MR RATTENBURY (Molonglo) (10.38): The Greens will be supporting this bill today. It makes relatively straightforward amendments to 10 pieces of law. The changes are minor but will make the lives easier for people who are covered by the various laws that are being addressed in this bill.
One of the changes is the amendments to the 2010 unpaid fine legislation. Since the law commenced last year an operational difficulty has arisen about whether unpaid fines could be listed with a credit reporting agency. The government have resolved this issue by removing the relevant parts of the legislation so that the power to list no longer exists.

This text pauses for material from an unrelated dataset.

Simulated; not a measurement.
{"material": "amorphous SiO₂/largely crystalline HfO₂ with an oxide layer of In, at 10.9×10¹⁴ cations/cm²", "family": "thinner and thicker dipole layers between amorphous silica and largely crystalline hafnia", "design": {"dopant": "In", "codopant": null, "share": 50, "cations": 12}, "added_cations_1e14_per_cm2": {"In": 10.88}, "method": "Learned potentials made this structure. NEP89 quenched the two films, and PET-MAD relaxed them, and then, with every mass set to 25 u, melted the middle of the stack at 5000 K, held it at 3200 K for 4.5 ps, cooled it to 1400 K in 9 ps and then to 100 K, and relaxed it. r²SCAN at 500 eV (PAW, Γ point, dipole correction) then relaxed it for up to 12 steps, towards 0.12 eV/Å. Atoms tagged 0 stayed where the potentials put them, and those tagged 2 moved as one body. The undoped stacks' and crystalline oxides' values were calculated beforehand in the DFT code, with the same PAW files. A threshold shift is the vacuum step of a blank, which is the same stack with a layer of HfO₂, less this stack's. The blank's layer has as many cations as this one. What HSE06 adds to the blank is taken from a blank with eight. No cell was tested for whether bonds still join the silica to the hafnia.", "check_against_measurements": "At this dose the method failed its check. With La, Al and Y, mean shifts from the blank were 0.37 V off, where predicting no shift gives 0.29, though the three came out in the measured order. From the stack with no layer, which wasn't the check's zero, they were 0.20 V off. The measured values were interpolated or scaled from other doses, and the other elements and quantities are unchecked at this one. No measured shift was compared for In.", "limits": "There is no silicon channel, gate metal or fixed charge, and the layer was put at the interface by hand. The potentials have no explicit long-range electrostatics. PET-MAD's energies favour large dipoles more than r²SCAN's do, so it probably exaggerates differences between layers. The slab's free faces can set its gap. The melt's height is fixed by an assumed volume for each oxide, which the added thickness mostly repeats.", "note": "This is one small glass. Its step scatters from glass to glass by 0.6 to 1.2 V, depending on the layer, so only the mean of many is a prediction. A state's shares are as the DFT code divides it among the atoms, and another division would give other shares.", "zero_of_the_shifts": "The blank only adds HfO₂ to HfO₂, which should shift nothing, yet its vacuum step lies 0.41 ± 0.05 V from that of the stack with no layer, for an unknown cause. So the zero of these shifts is unsure by about that much, and those from the blank were mostly more negative than the measured ones. This layer's mean shift is negative from the blank and positive from the stack with no layer, so the calculation doesn't show which way it moves a threshold.", "threshold_shift_of_all_cells_V": {"mean": -0.212, "standard_error": 0.07, "cells": 126, "mean_from_the_stack_with_no_layer": 0.197}, "r2SCAN": {"vacuum_step_hafnia_less_silica_eV": 0.367, "slab_gap_eV": 2.317, "highest_filled_state_shares": {"O": 0.94, "Si": 0.0, "Hf": 0.04, "In": 0.02}, "lowest_empty_state_shares": {"O": 0.56, "Si": 0.06, "Hf": 0.01, "In": 0.37}, "threshold_shift_V": -2.305, "largest_force_left_eV_per_angstrom": 0.103, "dopants": {"In": {"effective_coordination_number": 5.01, "oxygen_bond_angstrom": 2.14, "share_of_its_oxygens_on_Si": 0.48, "share_of_its_oxygens_on_Hf": 0.52}}, "Si_O_Si_bridges": 39, "oxygens_on_one_Si": 18, "O_O_bonds": 0}, "structure_from_the_learned_potentials": {"cell_angstrom": [10.5, 10.5, 30.0], "elements": "O O Si O O O O Si O O O Si O O O Si O Si Si O O O O O O O Si O Si Si O O O Si O O Si O Si O Si O O O O Si O O Si O Si O O O O Si O O Si O O Si Si O O Si Si O Si Si O O O Hf O Hf O Hf Hf Hf Hf Hf O O O O O Hf O O O O O O O Hf O Hf O Hf O Hf O O Hf O Hf O Hf O O O Hf O O O O Hf O O O O O Hf O Hf Hf O O O Hf O Hf O O O O Hf O Hf O O O O O In In O O O O O In O O O O O O In In In In In In In O O O In O In O O", "tags": "011101100111100111110100110110010101000001100110000011000111101100001101111222121222221211121211222122211122121111222122121211211211111122222121111111111111111111111111111111", "positions_angstrom": [[8.967, 6.445, 8.13], [7.825, 7.736, 14.395], [0.305, 0.012, 14.84], [4.948, 6.379, 9.955], [9.405, 0.626, 8.016], [6.797, 5.056, 11.318], [9.194, 4.992, 10.254], [9.169, 3.607, 6.261], [5.308, 5.463, 5.302], [0.015, 0.403, 13.257], [8.746, 6.384, 12.456], [8.125, 5.925, 11.039], [4.402, 4.328, 11.831], [7.286, 8.563, 7.894], [1.901, 3.538, 7.543], [1.094, 7.691, 15.152], [9.54, 0.577, 10.794], [2.001, 4.319, 8.921], [8.91, 0.016, 9.421], [2.918, 9.681, 9.817], [4.008, 9.13, 7.383], [3.671, 4.55, 8.927], [6.119, 5.39, 7.735], [0.86, 5.498, 8.803], [5.154, 10.07, 11.112], [8.917, 9.067, 12.406], [3.455, 10.267, 8.378], [1.814, 3.371, 10.185], [3.499, 10.012, 11.35], [6.698, 5.622, 6.183], [3.082, 10.198, 5.221], [0.598, 7.158, 16.623], [2.336, 0.606, 7.554], [9.03, 7.738, 13.314], [7.866, 4.524, 5.836], [4.423, 1.592, 13.96], [9.377, 0.523, 6.389], [7.292, 7.122, 5.827], [1.704, 3.716, 5.94], [3.676, 7.601, 5.087], [1.979, 0.696, 5.959], [2.989, 1.092, 11.676], [7.355, 9.785, 17.508], [3.804, 6.419, 7.267], [4.608, 0.813, 8.901], [4.879, 0.744, 15.335], [7.274, 0.247, 9.543], [8.884, 2.026, 5.937], [8.414, 7.812, 8.804], [9.402, 3.874, 7.846], [4.685, 5.792, 8.458], [0.396, 0.261, 5.812], [1.37, 9.308, 15.163], [5.264, 9.69, 14.918], [2.661, 4.949, 5.377], [9.754, 5.168, 8.751], [0.123, 4.007, 5.579], [1.261, 1.273, 15.281], [9.145, 0.183, 12.344], [5.281, 6.701, 12.66], [7.738, 7.24, 10.172], [7.172, 8.71, 6.26], [7.003, 3.019, 15.738], [5.74, 2.091, 10.782], [8.358, 9.813, 5.891], [4.127, 9.036, 5.766], [3.829, 6.07, 5.684], [2.122, 2.226, 5.384], [5.259, 5.656, 11.451], [5.799, 0.611, 10.053], [5.762, 9.239, 5.594], [9.417, 8.968, 9.271], [7.326, 6.841, 17.124], [5.688, 6.104, 20.84], [0.326, 1.856, 20.677], [3.808, 9.533, 23.378], [0.306, 5.652, 24.858], [2.055, 1.697, 24.482], [3.843, 8.503, 19.395], [7.303, 4.289, 23.388], [5.376, 6.026, 17.468], [2.056, 6.949, 24.486], [9.046, 5.699, 22.907], [7.308, 8.097, 24.913], [9.044, 0.448, 22.895], [0.306, 8.095, 24.909], [3.803, 4.565, 21.187], [0.306, 4.286, 23.384], [3.619, 9.77, 21.21], [9.366, 10.008, 19.197], [0.558, 4.517, 17.2], [5.559, 8.419, 23.097], [5.276, 9.893, 19.286], [2.055, 5.698, 22.903], [1.922, 4.716, 19.29], [2.153, 5.926, 17.57], [7.303, 2.844, 24.911], [7.305, 9.535, 23.378], [9.052, 3.173, 23.094], [0.318, 8.61, 19.686], [9.055, 8.419, 23.094], [0.305, 9.534, 23.38], [7.3, 0.402, 24.853], [3.801, 7.086, 20.865], [3.894, 3.442, 19.475], [0.387, 9.85, 21.274], [9.051, 1.698, 24.481], [5.554, 3.172, 23.097], [2.123, 0.759, 20.761], [5.557, 5.701, 22.905], [7.36, 9.854, 21.133], [3.79, 1.876, 21.021], [9.102, 5.948, 20.785], [9.457, 10.254, 15.629], [3.807, 0.399, 24.851], [2.057, 3.169, 23.092], [0.306, 2.842, 24.904], [8.985, 0.781, 20.793], [5.553, 0.449, 22.893], [3.806, 8.094, 24.909], [7.343, 4.663, 21.283], [2.056, 8.419, 23.094], [9.318, 7.342, 19.065], [5.557, 6.948, 24.491], [2.024, 9.917, 19.031], [0.245, 3.211, 19.089], [5.554, 1.695, 24.481], [2.313, 2.194, 19.021], [5.492, 2.241, 19.199], [0.298, 0.402, 24.851], [5.529, 0.752, 20.736], [0.283, 7.17, 21.163], [1.971, 5.957, 20.878], [2.493, 6.934, 14.927], [5.63, 7.37, 19.116], [3.722, 7.316, 17.575], [7.302, 5.652, 24.869], [9.054, 6.949, 24.49], [3.802, 2.841, 24.911], [3.806, 4.286, 23.385], [2.053, 0.446, 22.898], [0.272, 4.589, 21.232], [3.806, 5.651, 24.86], [7.425, 7.136, 20.901], [6.224, 1.584, 15.772], [3.72, 2.842, 10.616], [9.276, 6.028, 17.308], [10.47, 7.542, 13.994], [8.523, 2.57, 16.126], [7.867, 1.015, 12.816], [3.155, 9.044, 12.55], [5.426, 6.86, 15.445], [4.125, 7.831, 13.966], [9.019, 5.217, 15.384], [9.091, 4.687, 19.1], [7.261, 1.83, 21.109], [6.442, 4.287, 16.57], [1.142, 3.575, 13.841], [1.824, 7.26, 19.171], [7.095, 5.738, 14.748], [6.216, 2.214, 12.825], [7.382, 8.664, 19.31], [8.848, 0.759, 17.359], [6.793, 8.64, 15.951], [7.245, 3.376, 19.604], [2.042, 0.883, 17.346], [5.677, 4.847, 19.238], [0.226, 1.792, 17.6], [3.835, 0.772, 16.517], [10.354, 3.559, 15.416], [8.792, 2.109, 19.086], [2.269, 1.959, 13.51], [6.873, 3.621, 14.171], [3.751, 4.672, 17.534]]}, "structure_after_r2SCAN": {"cell_angstrom": [10.5, 10.5, 30.0], "elements": "O O Si O O O O Si O O O Si O O O Si O Si Si O O O O O O O Si O Si Si O O O Si O O Si O Si O Si O O O O Si O O Si O Si O O O O Si O O Si O O Si Si O O Si Si O Si Si O O O Hf O Hf O Hf Hf Hf Hf Hf O O O O O Hf O O O O O O O Hf O Hf O Hf O Hf O O Hf O Hf O Hf O O O Hf O O O O Hf O O O O O Hf O Hf Hf O O O Hf O Hf O O O O Hf O Hf O O O O O In In O O O O O In O O O O O O In In In In In In In O O O In O In O O", "tags": "011101100111100111110100110110010101000001100110000011000111101100001101111222121222221211121211222122211122121111222122121211211211111122222121111111111111111111111111111111", "positions_angstrom": [[8.967, 6.445, 8.13], [7.962, 8.072, 14.242], [0.49, 0.337, 14.638], [4.944, 6.369, 9.945], [9.405, 0.626, 8.016], [6.826, 5.08, 11.338], [9.194, 5.015, 10.258], [9.169, 3.607, 6.261], [5.308, 5.463, 5.302], [0.005, 0.773, 13.129], [8.772, 6.585, 12.371], [8.136, 5.977, 11.031], [4.505, 4.257, 11.789], [7.286, 8.563, 7.894], [1.901, 3.538, 7.543], [1.156, 8.031, 14.927], [9.569, 0.765, 10.672], [1.999, 4.32, 8.924], [8.913, 0.028, 9.415], [2.917, 9.712, 9.814], [4.008, 9.13, 7.383], [3.678, 4.541, 8.895], [6.119, 5.39, 7.735], [0.86, 5.498, 8.803], [5.165, 10.138, 11.111], [9.009, 9.327, 12.259], [3.455, 10.267, 8.378], [1.856, 3.386, 10.197], [3.512, 10.096, 11.334], [6.698, 5.622, 6.183], [3.082, 10.198, 5.221], [0.615, 7.785, 16.446], [2.336, 0.606, 7.554], [9.133, 7.984, 13.144], [7.866, 4.524, 5.836], [4.569, 1.958, 13.794], [9.377, 0.523, 6.389], [7.292, 7.122, 5.827], [1.704, 3.716, 5.94], [3.676, 7.601, 5.087], [1.979, 0.696, 5.959], [3.028, 1.17, 11.654], [7.539, 10.323, 17.277], [3.804, 6.419, 7.267], [4.608, 0.813, 8.901], [5.029, 1.103, 15.167], [7.279, 0.199, 9.523], [8.884, 2.026, 5.937], [8.414, 7.812, 8.804], [9.402, 3.874, 7.846], [4.685, 5.792, 8.458], [0.396, 0.261, 5.812], [1.527, 9.587, 14.7], [5.435, 10.069, 14.735], [2.661, 4.949, 5.377], [9.754, 5.168, 8.751], [0.123, 4.007, 5.579], [1.508, 1.534, 15.062], [9.163, 0.466, 12.24], [5.22, 6.744, 12.6], [7.681, 7.236, 10.126], [7.172, 8.71, 6.26], [7.121, 3.398, 15.584], [5.814, 2.166, 10.628], [8.358, 9.813, 5.891], [4.127, 9.036, 5.766], [3.829, 6.07, 5.684], [2.122, 2.226, 5.384], [5.266, 5.672, 11.445], [5.834, 0.636, 10.041], [5.762, 9.239, 5.594], [9.412, 8.967, 9.293], [7.458, 7.308, 16.87], [5.836, 6.795, 20.638], [0.496, 2.564, 20.445], [3.968, 10.281, 23.157], [0.467, 6.4, 24.637], [2.215, 2.444, 24.26], [4.015, 9.2, 19.16], [7.464, 5.037, 23.167], [5.489, 6.641, 17.312], [2.216, 7.696, 24.265], [9.206, 6.447, 22.685], [7.468, 8.845, 24.692], [9.204, 1.196, 22.674], [0.466, 8.842, 24.688], [3.963, 5.293, 20.986], [0.466, 5.034, 23.162], [3.776, 10.492, 20.972], [9.541, 10.706, 18.988], [0.75, 5.162, 17.039], [5.719, 9.166, 22.876], [5.488, 10.551, 19.114], [2.215, 6.446, 22.682], [2.133, 5.36, 19.094], [2.312, 6.579, 17.299], [7.464, 3.592, 24.689], [7.466, 10.283, 23.157], [9.212, 3.92, 22.873], [0.467, 9.27, 19.465], [9.215, 9.166, 22.873], [0.465, 10.282, 23.158], [7.46, 1.15, 24.631], [3.955, 7.803, 20.61], [4.027, 4.111, 19.302], [0.559, 10.557, 21.041], [9.212, 2.446, 24.259], [5.714, 3.92, 22.876], [2.277, 1.436, 20.55], [5.717, 6.449, 22.683], [7.537, 10.584, 20.928], [3.935, 2.595, 20.804], [9.241, 6.655, 20.585], [9.762, 10.582, 15.606], [3.967, 1.147, 24.63], [2.218, 3.917, 22.87], [0.466, 3.59, 24.682], [9.156, 1.503, 20.577], [5.713, 1.197, 22.672], [3.966, 8.841, 24.687], [7.499, 5.36, 21.037], [2.216, 9.167, 22.873], [9.42, 8.032, 18.864], [5.718, 7.696, 24.27], [2.172, 10.566, 18.805], [0.425, 3.912, 18.876], [5.714, 2.443, 24.26], [2.466, 2.832, 18.777], [5.642, 2.908, 18.981], [0.458, 1.149, 24.63], [5.697, 1.468, 20.522], [0.432, 7.879, 20.947], [2.124, 6.65, 20.644], [2.535, 7.168, 14.972], [5.809, 8.035, 18.882], [3.893, 7.971, 17.359], [7.463, 6.4, 24.647], [9.215, 7.697, 24.269], [3.963, 3.589, 24.689], [3.966, 5.033, 23.164], [2.213, 1.194, 22.677], [0.427, 5.308, 20.995], [3.966, 6.399, 24.639], [7.56, 7.847, 20.732], [6.338, 1.976, 15.618], [3.787, 2.802, 10.484], [9.429, 6.627, 17.138], [10.602, 7.726, 13.738], [8.657, 2.927, 15.822], [7.849, 1.281, 12.646], [3.172, 9.064, 12.472], [5.546, 7.238, 15.273], [4.201, 8.028, 13.911], [9.205, 5.638, 15.285], [9.261, 5.36, 18.901], [7.437, 2.555, 20.854], [6.651, 4.66, 16.485], [1.321, 3.964, 13.798], [1.945, 7.908, 18.917], [7.257, 6.088, 14.739], [6.31, 2.688, 12.631], [7.521, 9.361, 19.15], [9.06, 1.299, 17.162], [7.022, 9.131, 15.747], [7.408, 4.062, 19.316], [2.199, 1.502, 17.146], [5.784, 5.499, 19.057], [0.408, 2.551, 17.221], [3.975, 1.097, 16.343], [10.528, 3.982, 15.388], [8.988, 2.786, 18.822], [2.492, 2.402, 13.422], [6.95, 4.03, 14.043], [3.897, 5.311, 17.286]]}, "run_times": ["melt and quench of 2 cells with the learned potential PET-MAD, 64 runs (174 atoms): 3,226 to 5,689 s each on 4 vCPUs (AMD EPYC, Intel Xeon).", "r²SCAN relaxation, 127 runs (174 atoms): 132 to 1,174 s each on 16 vCPUs (AMD EPYC, Intel Xeon).", "HSE06 single point, 4 runs (174 atoms): 539 to 1,012 s each on 16 vCPUs (AMD EPYC, Intel Xeon)."]}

The Greens support this approach because the credit reporting aspect was only a small part of the overall scheme and it is better to make the laws clearer and less ambiguous. This will make the laws more easily understood by the people who enforce them and the people who are bound by them. There are a range of other amendments that improve the laws in different ways. They all work to make the ACT statute book clearer and more effective. The Greens support the remainder of the bill.
MR CORBELL (Molonglo—Attorney-General, Minister for the Environment and Sustainable Development, Minister for Territory and Municipal Services and Minister for Police and Emergency Services) (10.39), in reply: I thank members for their support of this bill. This bill is part of a series of legislation that concerns the Justice and Community Safety portfolio and it is about improving the statute book of the territory. The bill amends a number of acts—the Crimes (Sentence Administration) Act, the Fair Trading (Australian Consumer Law) Act and the Road Transport (General) Act. The amendment to the Crimes Act arises from the new legislative scheme for the enforcement of court fines introduced in 2010.
As part of the scheme a new chapter 6A has been inserted, setting out the legislative framework for that scheme. Section 116N contained within chapter 6A requires courts to report to a credit agency a defendant’s failure to pay a fine, or to default on an arrangement to pay a fine by instalments. This was intended to ensure that a person’s fine default was recorded by credit agencies to ensure that failure to pay court-imposed fines had consequences that encouraged people to take fine enforcement seriously.
However, there have been difficulties identified with the implementation of this provision which were not anticipated. Since the new scheme has commenced, negotiations with credit reporting agencies have highlighted uncertainty as to whether unpaid fines represent the kind of information that should be disclosed to a credit reporting agency. The office of the commonwealth Privacy Commissioner has since indicated its view that a fine is probably not a loan within the terms of the commonwealth Privacy Act and is therefore ineligible to be listed on a credit report.